When it was over, the Huskies suffered an embarrassing 103-79 loss to Virginia Tech in a consolation game of the 2K Classic at Madison Square Garden. The humbling defeat followed a 77-70 loss to Providence and in the two games, Washington held a lead for just 54 seconds.

UW’s trip to New York was reminiscent of a pair of 2K Classic defeats in 2013 when the Huskies lost 102-84 to Indiana and fell 89-78 to Boston College.

Washington (2-2) returns home with plenty of questions before Friday’s noon game at Alaska Airlines Arena against Seattle University.

Here are three takeaways from UW’s 0-2 showing in the Big Apple.

Jaylen Nowell doesn’t need to wait

The UW freshman had a stellar collegiate debut while scoring 32 points in the season opener. He played well at MSG – the biggest stage in basketball – while averaging 17.5 points in a pair of games.
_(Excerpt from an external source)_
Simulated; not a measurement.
{"formula": "C10H10Br2Cl4CuN2", "space_group": "C2/c", "property": "effective masses", "method": {"name": "r²SCAN+rVV10 without spin–orbit coupling or phonons, as the bare bands' conductivity masses, averaged over each edge's carriers at 300 K", "program": "The DFT code and BoltzTraP2 26.3.1"}, "notes": ["A carrier's mass is the harmonic mean over directions.", "The distance to the next band is the least at one k-point, among the states within 0.1 eV of the edge.", "A density-of-states mass is that of one band with both spins which would hold as many carriers.", "The moments are held in their order, which a real crystal may have lost at 300 K. Another order, even of nearly the same energy, can halve or double a heavy mass.", "Values are capped at 50 mₑ. A heavier mass is only rough, and the interpolation's noise can make it far too light.", "Coordinates of k are in the reciprocal axes of the conventional cell.", "The remaining notes are on the crystal's structure and ground state.", "r²SCAN binds monovalent Cu in halides too weakly against divalent Cu and the metal, by 0.3 to 0.5 eV for each Cu atom in our tests against measurement. So it makes the real CuCl, CuBr and CuI unstable, and halides with less Cu too stable.", "Without a U, the gap in r²SCAN+rVV10 of a compound with moments on an open d shell can be several times too narrow.", "r²SCAN+rVV10 can choose the wrong magnetic order, or give one to a crystal that really has none."], "caution": "Some of these results are doubtful; see the notes after them.", "structure": {"cell": {"a": 13.722, "b": 9.601, "c": 12.387, "beta": 93.42}, "sites": [["N", "8f", 0.2187, 0.1137, 0.4175], ["H", "8f", 0.0257, 0.2565, 0.0051], ["H", "8f", 0.0552, 0.3527, 0.3354], ["H", "8f", 0.0559, 0.0679, 0.6041], ["H", "8f", 0.2179, 0.2521, 0.2904], ["H", "8f", 0.2145, 0.4253, 0.6058], ["Cu", "4e", 0, 0.6699, 0.25], ["C", "8f", 0.0437, 0.2152, 0.4722], ["C", "8f", 0.0881, 0.269, 0.383], ["C", "8f", 0.0884, 0.1092, 0.5335], ["C", "8f", 0.1766, 0.2158, 0.3569], ["C", "8f", 0.1773, 0.0594, 0.5035], ["Br", "8f", 0.2467, 0.0811, 0.0788], ["Cl", "8f", 0.0902, 0.4883, 0.6643], ["Cl", "8f", 0.1178, 0.1794, 0.8027]], "relaxed_in": "r²SCAN+rVV10", "starting_structure": "a measured one from the Crystallography Open Database"}, "values": {"electron_mass_mₑ": "over 50", "electron_masses_by_direction_mₑ": {"along a": 29, "along b": "over 50", "normal to the ab plane": "over 50"}, "electron_density_of_states_mass_mₑ": 10, "effective_density_of_conduction_states_at_300_K_per_cm3": 8.2e+20, "conduction_bottom_at": "Γ", "distance_to_the_next_conduction_band_of_its_spin_eV": 0.0, "distance_to_the_conduction_bottom_of_the_other_spin_eV": 1.65, "hole_mass_mₑ": 31, "hole_masses_by_direction_mₑ": {"at 3° from a": 15, "along b": 40, "at 3° from the normal to the ab plane": "over 50"}, "hole_density_of_states_mass_mₑ": 12, "effective_density_of_valence_states_at_300_K_per_cm3": 1.1e+21, "valence_top_at": "Γ", "distance_to_the_next_valence_band_of_its_spin_eV": 0.0, "distance_to_the_valence_top_of_the_other_spin_eV": 0.07}, "ground_state": {"method": "r²SCAN+rVV10", "program": "dft", "energy_above_hull_meV_per_atom": 221, "magnetic_order": "ferromagnetic", "kind_of_order_is_decided_in_this_method": false}, "notes_on_the_results": {"notes": ["Electrons, whose edge lies at Γ: 28.7 mₑ along a, 55 along b and 1500 normal to the ab plane, with a harmonic mean of 56. Their density-of-states mass, that of one band with both spins which would hold as many carriers as all their valleys do, is 10.2 mₑ. At the edge's own wavevector, the next band of its spin lies 0.01 eV higher. Among the states within 0.1 eV of the edge, that vertical distance falls to zero. The other spin's edge lies about 1.65 eV higher.", "Holes, whose edge lies at Γ: 15.3 mₑ at 3° from a, 40.3 along b and 130 at 3° from the normal to the ab plane, with a harmonic mean of 30.6. Their density-of-states mass, that of one band with both spins which would hold as many carriers as all their valleys do, is 12.3 mₑ. At the edge's own wavevector, the next band of its spin lies 0.02 eV lower. Among the states within 0.1 eV of the edge, that vertical distance falls to zero. The other spin's edge lies about 0.07 eV lower.", "HSE06 puts the valence top at zone-boundary point k = (1, 0, 0), so the holes' masses may differ from these.", "The gap of these bands, 1.24 eV, is well under HSE06's, 2.99, but HSE06 can overstate the gaps of such compounds, so either may be the nearer.", "The remaining notes are on the crystal's structure and ground state.", "Its cell's c ends 10% shorter than in the measured structure from which it began. The calculation leaves out thermal and zero-point expansion.", "The magnetic order is undecided, since the lowest states are too close to rank with confidence. The spins lie 7.0 Å or more apart and hardly couple, so they would be paramagnetic at all but the lowest temperatures."], "on_the_method": {"known_error": "We have no test on magnets or on crystals of molecules or on bands as narrow as its electrons' and holes', whose masses depend strongly on the functional, and whose real carriers often hop as small polarons."}}, "run_times": {"this_property": ["r²SCAN+rVV10 single point with band energies, 6 runs (58 atoms, 48 k-points, spin-polarised): from 55 s (bands at 1 k-point) to 6.6 min (bands at 320 k-points) on 16 vCPUs (Intel Xeon), summing to 16 min.", "BoltzTraP2, band interpolation and Boltzmann transport (58 atoms, 14 bands, 91 irreducible k-points): 5 s on 4 vCPUs (AMD EPYC).", "Together these used 4.4 vCPU-hours."]}}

Nowell was chosen to the 2K Classic all-tournament team along with Providence guard Kyron Cartwright, the tournament’s Most Valuable Player, Providence forward Rodney Bullock, Saint Louis guard Javon Bess, Virginia Tech guard Justin Bibbs and Ahmed Hill. Nowell is averaging a team-high 19.3 points, which is tied for the most among freshman who play in a Power 5 conference. He ranks fifth in the Pac-12 in scoring. Nowell averages 13.5 shots – the most among UW players. But he also shoots a high percentage (55.6). Nowell averages a team-high 35.5 minutes and if empowered, he could be among the stars in the Pac-12.

Point guard play and playmaking could be an issue

After Friday’s games, Washington (11.3) is tied for 282nd among 351 Division I teams in assists per game. The Huskies also average 14.8 turnovers, which ranks 231st. UW doesn’t necessarily have a true point guard among their top nine players. Hopkins, who stresses making the extra pass, is relying on a three-guard and four-guard lineup to create offense for each other. But the results have been mixed. Freshman Michael Carter III is a prototype pass-first guard, but he averages just 6.5 minutes – the fewest among players who have appeared in every game. In theory, David Crisp is best equipped to direct the offense, but the 6-foot junior guard has 11 assists and nine turnovers. And he’s embraced a role as a three-point specialist who has taken 26 shots behind the arc – 36 percent of UW’s 3s. Matisse Thybulle leads UW with 13 assists, which includes a career-high seven in Friday’s game. The junior guard also has a team-high 13 TOs. And at times Nowell brings the ball up court and initiates the offense. But it’s a lot to ask a freshman who leads the team with a 19.3 scoring average to find shots for teammates. On Friday, Hopkins turned to senior guard Dan Kingma, who made his season debut and finished with 8 points, including 2 3-pointers.

Good change-up, poor execution

After falling behind 13-8 to Virginia Tech, Hopkins momentarily switched to a man-to-man zone. However, the Hokies continued to torch the Huskies on the perimeter where the sank 15 of 22 three-pointers (68.2 percent). Virginia Tech beat the zone with crisp inside-out passing that led to open shooters in the corners and at the top of the key. Washington forced 22 TOs, but that was the only bright spot for defense that allowed Virginia Tech to shoot 60 percent from the field and sent the Hokies to the free throw line 36 times. Hopkins is trying to develop a defensive identity and he wants the UW players to gain belief and confidence in the newly implemented zone defense. But Friday was a setback after a 2-0 start. And the Huskies have got to find a way to limit opposing player who get red hot such as Bibbs and Hill, who finished with 30 and 23 points respectively. They combined for 10 of 12 three-pointers.